Think of a sound. Let one student make their sound first. The next student copies that sound and then adds one of their own. The next student copies those two sounds and also adds one of their own, and so on all around the circle. It might help students to remember all the sounds if they point at each person in the circle as they imitate their sounds in turn. Keep going until you reach the first student again. Can they remember every single sound?
Play a second or a third time and see if students can still remember which sounds belong in which game. After playing the third game, can they still remember the first?
Exploring Effects:30 min
In Lesson One we said that there is one more important way that musicians work with electronics, and that is to simply go exploring! A computer can do so many things with your sounds that the best thing to do is just try everything!
Record each student saying their name, one at a time, into the microphone. They may even want to add their favourite sound after their name. See our Quick Guide to Recording in the Classroom here.
When everyone has recorded something, highlight the first student’s recording and let them choose an effect from the ‘Effect’ list. How does it sound? Do they want to keep that effect or switch to a different one? Would they like to put more than one effect on the recording?
Ask the students to describe each effect in their own words and write down their descriptions. This will make it easier for them to find the effects they want to create later.
- Your finished recording of all the children’s names with their special effects will make a very nice opening track for your class CD!
- Download a ready-made template for recording with Reaper.
Did You Notice…
…how the music is arranged on the screen? We read it from left to right, just like a book, and many “tracks” can be placed one on top of the other, just like in a musical score.
…how the “waveforms” are larger when the sound is louder, and smaller when quieter. The students may well pick up on all of this intuitively. This is useful because most computer programmes like this will follow the same logic, whether making films or recording in a music studio.
Preparation for Next Lesson
In the next lesson the students are going to go hunting for “found sounds”. They may find these in the classroom, in the schoolyard or at home. Ask them to think of a really interesting sound they would like to record. If it’s something from home, they might need to ask their parents’ permission to bring it into class next time.

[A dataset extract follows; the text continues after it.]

compound; case; method; mean nearest-neighbor separation [Å]
spinel CuCr2Te4; UUDD spin arrangement; GGA-PBEsol; 2.560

Lesson Three: Supplementary Notes
My Sound Your Sound
This warm up serves to focus the students’ attention on a musical memory challenge. It also allows everyone to feel at ease creating new and unpredictable vocal sounds which they can draw on again later.
Once you have recorded every student’s voice you can edit your recording much like you would edit documents in a word-processor. To select just a portion of the recording to edit in Audacity, you can simply click next to it and drag the mouse over it, holding down the button as you drag. (“Shift-clicking” will do the same thing). Now you can put different effects on that portion of your recording.
The purpose of this lesson is to familiarise the children with the creative potential of music technology. Encourage each child to explore a different effect, or combination of effects, from everyone else.
Place a list of effects at the head of the class and write the children’s descriptions of the effects next to them. This lesson can provide an opportunity to slowly introduce the children to the vocabulary of music technology. As they see the list of effects on the board they may pick up some of the technical terms. As you work more with Audacity, you might also start using words like “track” and “waveform”.
Time-Saving Tip: Some effects can be very subtle and you might waste class time by exploring effects that make little difference to a sound. To save you time, here is a list of some useful effects in Audacity:
Change Pitch: Change Speed Change Tempo: Phaser
If the students have computer facilities in school, this exercise would be a good opportunity for them develop their ICT skills on their own or in small groups. Provide each student with a copy of their own recording and let them explore all the different effects. Later, you can gather up their finished work and turn it into a CD track.